Search code examples
phputf-8preg-split

php preg_split and UTF-8 symbols


Could anybody explain, why this code

$string='6аd_ТЕХТ GOOD_TEXT';
$words = preg_split('/\s+/', $string, NULL, PREG_SPLIT_NO_EMPTY);

var_dump($words);

displays

array(2) { [0]=> string(8) "6àd_ÒÅÕÒ" [1]=> string(9) "GOOD_TEXT" }

instead of

array(2) { [0]=> string(8) "6аd_ТЕХТ" [1]=> string(9) "GOOD_TEXT" }

I've read about this issue, but adding /u :

preg_split('/\s+/', $string, NULL, PREG_SPLIT_NO_EMPTY);// '/\s+/'

to become

preg_split('/\s+/u', $string, NULL, PREG_SPLIT_NO_EMPTY);// '/\s+/u'

doesn't help. How to fix this issue?

Thank you.


Solution

  • There is something else happening in your code that isn't present in the provided example.
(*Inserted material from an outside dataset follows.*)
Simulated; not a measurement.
{"formula": "Cs2YNpS4", "space_group": "P2/m", "property": "altermagnetism and spin splitting", "method": {"name": "r²SCAN+rVV10", "program": "dft", "known_error": "Its classing of a given order agreed with a second analysis for all 137 antiferromagnets in our tests, so it is as sure as the calculated order and structure."}, "notes": ["These values belong to the calculated collinear order, which may well not be the real one, and another order would have others.", "The values leave out spin–orbit coupling.", "The remaining notes are on the crystal's structure and ground state.", "A partly filled 5f shell has several states in r²SCAN, and a calculation can end in one that is up to 0.1 eV per atom above the lowest, with another gap and another ranking of the magnetic orders.", "The moments on neptunium are the spins alone, without the orbital moment, which opposes the spin and is usually as large or larger. The real moments on neptunium, and their order, may be quite different, or they may vanish.", "r²SCAN puts the filled 5f levels of neptunium too high and the empty ones too low, so the real gap may be much wider than r²SCAN's.", "With spin–orbit coupling a gap in r²SCAN+rVV10 is usually too narrow, so it needn't be nearer the real one than the gap without.", "r²SCAN+rVV10 can choose the wrong magnetic order, or give one to a crystal that really has none."], "values": {"is_altermagnet": false, "largest_spin_moment_within_a_sphere_μB": 3.62}, "structure": {"cell": {"a": 7.147, "b": 4.127, "c": 8.359, "beta": 106.53}, "sites": [["Cs", "1a", 0, 0, 0], ["Cs", "1e", 0.5, 0.5, 0], ["Y", "1f", 0, 0.5, 0.5], ["Np", "1g", 0.5, 0, 0.5], ["S", "2m", 0.2223, 0, 0.6835], ["S", "2n", 0.2659, 0.5, 0.3154]], "relaxed_in": "r²SCAN+rVV10", "starting_structure": "a calculated one from the Alexandria database"}, "ground_state": {"method": "r²SCAN+rVV10", "program": "dft", "energy_above_hull_meV_per_atom": 5, "magnetic_order": "antiferromagnetic"}, "notes_on_the_results": {"notes": ["In the calculated order, spins are opposed in all of the Np–Np pairs at 4.13 Å. The real crystal's pattern can be another.", "It isn't an altermagnet, since a translation takes one spin's atoms to the other's, which makes the two spins' bands the same at every k-point. None of the orders that were searched is one."]}}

Tested the provided example and it works as expected. On the off-chance that this is really happening (and there is no other code affecting $string), this may be a bug with the specific PHP version you're using and can be solved by upgrading PHP (but it's highly unlikely that it's an issue with PHP).